(REQUIREMENT)
Answer these from the Plaid certificate text:
(a) Which file should the keypath parameter point to?
(b) What must be generated for every production certificate that is requested?
(c) If the VTN is using an existing cert from Kyrio, which cacerts file can be used?

(DOCUMENT TEXT)
-------------------------

Create a new folder in the root directory /certs and add those two files in there.


Finally, in the config file, make sure that the certificate file path parameters point to the correct files (you may want to move the certs folder into the same folder structure as your Plaid executable):

  • keypath points to the privkey file
  • certpath points to the certchain file
  • capath points to the ca file that is provided with Plaid. In the source code, this is in the cacerts/ folder. When connecting to a test instance, it should use the test file (ven_cacerts_test.pem).

In the binaries, only the test cacerts file is given.

Production certificates

The test certificates will not work with most production VTNs. Production certificates will be generated either via Eonti or directly from the VTN provider. The files need to be organized in the same way as described above, and make sure that you are using the prod ca file!

If Eonti production certificates are required, and you have gone through OpenADR certification process, you may contract directly with Eonti to obtain the certificates

You will need to generate a private key and a CSR for every production certificate that you request.

Using Production Certificates

The process to use production certificates is similar to test certificates, but they need to be prepared differently.

For cacerts, if the VTN is using an existing cert from Kyrio, then you can use the ven_cacerts_prod.pem file that’s included in your source code (or download here). If the VTN is using Eonti certificate then you will need to request the cacerts from them.

For the key, you use the private key that you generated when you created a CSR.

For the certificate, use the signed certificate received back from Eonti after the certificate signing process. To be safe, it is worth chaining a couple intermediate certificates to make sure that the VTN can trace it back to a well known certificate authority.

-------------------------

(DATA EXTRACT)
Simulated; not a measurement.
{"formula": "Y2Pt4AgGa3", "space_group": "P-4m2", "property": "plasma frequency and Fermi velocity", "method": {"name": "r²SCAN", "program": "The DFT code and BoltzTraP2 26.3.1", "known_error": "In our tests on 28 metals, its plasma frequencies missed the measured ones by 13% in the median and were mostly too high, most of all in the magnets Fe and FeSn, at 1.7 and 2.6 times the measured."}, "notes": ["BoltzTraP2 interpolated the bands from 693 irreducible k-points. The sums over the Fermi surface are at 300 K, without spin–orbit coupling. The plasma frequency is Drude's, unscreened. All electrons are taken to have one mean free path λ, which isn't calculated. Correlations that make electrons heavier are left out."], "values": {"plasma_frequency_eV": 4.2, "rms_fermi_velocity_1e5_m_per_s": 5.46, "resistivity_times_mean_free_path_1e-16_ohm_m2": 16.1, "lowest_plasma_frequency_eV": 3.92, "highest_plasma_frequency_eV": 4.34, "resistivity_times_mean_free_path_along_best_axis_1e-16_ohm_m2": 14.6, "resistivity_times_mean_free_path_along_worst_axis_1e-16_ohm_m2": 20.1}, "structure": {"cell": {"a": 4.022, "c": 11.495}, "sites": [["Y", "2g", 0, 0.5, 0.2505], ["Pt", "1a", 0, 0, 0], ["Pt", "1b", 0.5, 0.5, 0], ["Pt", "2g", 0, 0.5, 0.6589], ["Ag", "1c", 0.5, 0.5, 0.5], ["Ga", "1d", 0, 0, 0.5], ["Ga", "2g", 0, 0.5, 0.8706]], "relaxed_in": "r²SCAN", "starting_structure": "a calculated one from the Alexandria database"}, "ground_state": {"method": "r²SCAN", "program": "dft", "energy_above_hull_meV_per_atom": 73, "magnetic_order": "none"}, "notes_on_the_results": {"notes": ["The plasma frequency is 4.34 eV in the ab plane and 3.92 along c, with a root mean square of 4.20. On their own k-mesh, these sums have 0.42 states per eV and atom at the Fermi level.", "The resistivity times λ is 14.6 × 10⁻¹⁶ Ω m² in the ab plane and 20.1 along c, with a harmonic mean of 16.1."]}, "run_times": {"this_property": ["r²SCAN single point with band energies (10 atoms, 256 k-points, bands at 50 k-points): 30 s on 4 vCPUs (Intel Xeon).", "r²SCAN single point with band energies, 6 runs (10 atoms, 256 k-points): from 13 s (bands at 115 k-points) to 35 s (bands at 693 k-points) on 16 vCPUs, summing to 2.6 min.", "BoltzTraP2, band interpolation and Boltzmann transport, 4 runs (10 atoms, 8 bands): from 6 s (115 irreducible k-points) to 9 s (693 irreducible k-points) on 4 vCPUs (Intel Xeon), summing to 30 s.", "Together these used 46 vCPU-minutes."]}}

-------------------------

(ANSWER BOX)
(a) The privkey file
(b) A private key and a CSR
(c) ven_cacerts_prod.pem